Step 2: The random variable \(e^{tX}\) is always positive (the exponential is always positive). Apply Markov's inequality with the non-negative random variable \(e^{tX}\) and threshold \(e^{ta}\):
$$\Pr(e^{tX} \ge e^{ta}) \le \frac{\E[e^{tX}]}{e^{ta}}.$$Step 3: Recognize that \(\E[e^{tX}] = M_X(t)\), the moment generating function.
Step 4: Since the bound holds for every \(t > 0\), take the infimum (tightest bound) over all \(t > 0\).
■
Example: Chernoff Bound for a Standard Normal
Let \(Z \sim \mathcal{N}(0,1)\). We showed \(M_Z(t) = e^{t^2/2}\). So for any \(a > 0\):
$$\Pr(Z \ge a) \le \inf_{t > 0}\; e^{-ta} \cdot e^{t^2/2} = \inf_{t > 0}\; e^{t^2/2 - ta}.$$Minimize the exponent \(g(t) = t^2/2 - ta\). Take derivative: \(g'(t) = t - a = 0\), so \(t^* = a\). Then:
$$\Pr(Z \ge a) \le e^{a^2/2 - a^2} = e^{-a^2/2}.$$This is a Gaussian tail bound: the probability of a standard normal exceeding \(a\) drops like \(e^{-a^2/2}\). For \(a = 3\): Markov gives only \(\Pr(|Z| \ge 3) \le \E[Z^2]/9 = 1/9 \approx 0.11\), while Chernoff gives \(\Pr(Z \ge 3) \le e^{-4.5} \approx 0.011\), much tighter.

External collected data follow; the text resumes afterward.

Calculated properties

ordered Ta0.5Nb0.5N in Ama2, orthorhombic, -1.6% equibiaxial strain in (100); MACE-MPA-0 (machine-learned potential); volume: 10.7 Å³ per atom
MgPbS2 in R-3m, rhombohedral; PET-MAD-S 1.6 (machine-learned potential); shear modulus (Hill average): 37.24 GPa; Young's modulus (Hill average): 93.49 GPa; elastic constant C11: 105.6 GPa; elastic constant C12: 38.98 GPa; elastic constant C13: 41.88 GPa; elastic constant C33: 117.6 GPa
TaNiSi2 in I4/mmm; rev-vdW-DF2; calculated band gap: 0.00 eV
ZrSiC2 in P3m1; PBE; lowest optical phonon at the zone centre (negative if imaginary): 31.26 cm⁻¹
ZnAgLuPr in P4mm, tetragonal; PBEsol; volume: 22.2 Å³ per atom
Sb6STe8, ultrathin sheet, in-plane εxx = εyy = +1.6%; PBEsol; electron affinity: 4.62 eV
MnLiK2F6 in Fm-3m, cubic; PBEsol; density of states within about 0.2 eV of the Fermi level: 0.440 states/eV per atom; spin polarisation near the Fermi level: 100 %; largest spin moment on one atom: 3.634 μB
MoMnBa2O6 in Fm-3m, cubic, +1.5% equibiaxial strain in (001); PBEsol; calculated band gap: 0.00 eV
Sr2FeMnO6 in Fm-3m; PBEsol; calculated band gap: 0.00 eV
WGe2 (tungsten digermanide) in I4/mmm, tetragonal, +1.5% axial strain in the [001] direction; PW91; density of states within about 0.2 eV of the Fermi level: 0.307 states/eV per atom; mean Fermi velocity: 4.791 10⁵ m/s
Mg6S5Se in P3m1, trigonal; PBEsol; calculated band gap: 2.65 eV
Ti3ZrSi3Ge in Pm, monoclinic, +2.4% equibiaxial strain in (001); r2SCAN; longest distance from Ti to its first shell of neighbours: 2.949 Å; strain normal to the (001) plane: -1.991 %
ZnTe (zinc telluride) in F-43m, cubic, -0.5% equibiaxial strain in (001); PBE+D3; calculated band gap: 1.28 eV [experimental value: unstrained ZnTe (cubic, F-43m): band gap 2.25 eV (300 K)]
LaRh2As2 in P4/nmm, +0.75% biaxial strain in the (001) plane; r2SCAN; density of states within about 0.2 eV of the Fermi level: 0.676 states/eV per atom; energy relative to the unstrained cell: 1.125 meV/atom; mean in-plane stress, positive in tension: 1.227 GPa
AlGaInP3 in P3m1, trigonal; GW (G₀W₀@PBE); calculated smallest direct gap: 1.850 eV
rocksalt rubidium chloride; r2SCAN+D3(BJ) (remark: without LO-TO splitting); top optical phonon: 126 cm⁻¹ [experimental value: RbCl (Fm-3m): highest zone-centre phonon 118 cm⁻¹ (film, far-infrared transmission)]
Sn2CaPbO6 in I-42m, tetragonal; r2SCAN; volume: 13.1 Å³ per atom
Al2In in Cmcm, orthorhombic; PET-MAD-S 1.6 (machine-learned potential); volume: 20.0 Å³ per atom
Cu2In2S3Se in C2; PET-MAD-S 1.6+D3(BJ) (machine-learned potential); bulk modulus: 70 GPa
SnTiO4 in P63mc, hexagonal; PBEsol; lattice constant a: 6.088 Å; lattice constant c: 9.933 Å; density: 2.402 g/cm³; mean distance to the nearest neighbour: 1.819 Å
LiVH4 in I41md; revPBE (remark: not the ground state); net moment: 0.33 μB per atom
InGaAs2 in Cm, Cm order with 61% unlike pairs; r2SCAN; volume: 25.6 Å³ per atom
Bi2Se in P-3m1, trigonal; PBE+D3(BJ) (remark: doubtful); density of states within about 0.4 eV of the Fermi level: 0.434 states/eV per atom
FeNi in Pm-3m, cubic; r2SCAN; net moment: 1.92 μB per atom [experimental value: Fe0.5Ni0.5 (alloy, Fm-3m): saturation moment per atom 1.56 μB (single crystal, 300 K, disordered, volume magnetization)]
Computed values

Formula & Space group & System & Functional & Remark & Result \\
\hline
Ga2 Mn1 O4 & I$\bar{4}$ & point defect V$_{\mathrm{Mn}}$ (q = 0), relative to the pure elements, supercell of 35 atoms & HSE & doubtful: it includes the strain energy of another functional's geometry & formation energy E$_f$ 5.46 eV \\
Ag3 La4 Pd1 & P4/mmm & - & HSE & - & density of states within about 0.4 eV of the Fermi energy 0.742 states/eV per atom \\
NiCuAl4 & P-3m1 & neutral Ni vacancy, 24-atom cell & r²SCAN & doubtful: the result may have an error that comes from the set-up or the analysis & average outward displacement of the defect's nearest neighbors -0.051 Å \\
C4 Nb1 Ta4 & I4/m & (0 0 1)-oriented surface, d$_{slab}$ = 6.7 Å & LDA & doubtful & density of states within about 0.2 eV of the Fermi energy 0.372 states/eV per atom \\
Computed values

Al3AuLa2Pd4 (P-4m2), neutral Au(Al) (5-fold site), 40-atom host supercell
functional: r2SCAN+SOC
near-Fermi-level density of states (DOS, window half-width ≈ 0.4 eV): 0.559 states/eV per atom

PdV2 (Fd-3m), neutral N(i), Pd-rich environment, 24 atoms per supercell
functional: r2SCAN+D3(BJ)+SOC
formation energy: 0.2 eV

First-principles data

Q: What does r2SCAN meta-GGA give for NbN (R3m, rhombohedral)?
A: The resistivity–mean free path product in the basal plane is 12.61 10⁻¹⁶ Ω m² and the ρ × λ parallel to the c axis is 32.38 10⁻¹⁶ Ω m².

6. Sub-Gaussian Random Variables
The Chernoff bound for the standard normal gave us \(\Pr(Z \ge a) \le e^{-a^2/2}\). The key input was that \(M_Z(t) = e^{t^2/2}\). Many other random variables have MGFs bounded by a similar Gaussian-like form. These are called sub-Gaussian.
Definition: Sub-Gaussian Random Variable
A random variable \(X\) with \(\E[X] = 0\) is called \(\sigma^2\)-sub-Gaussian if its MGF satisfies:
$$M_X(t) = \E[e^{tX}] \le e^{\sigma^2 t^2 / 2} \qquad \text{for all } t \in \R.$$In words: the MGF of \(X\) is dominated by the MGF of a \(\mathcal{N}(0, \sigma^2)\) random variable.
Examples of Sub-Gaussian Random Variables
| Random Variable | Sub-Gaussian parameter \(\sigma^2\) |
|---|---|
| \(\mathcal{N}(0, \sigma^2)\) | \(\sigma^2\) (exactly) |
| Rademacher: \(\pm 1\) with prob \(1/2\) each | \(1\) |
| Uniform on \([-a, a]\) | \(a^2\) |
| Any bounded r.v. on \([a, b]\) with mean 0 | \((b-a)^2/4\) (Hoeffding) |
Why is a Rademacher variable 1-sub-Gaussian?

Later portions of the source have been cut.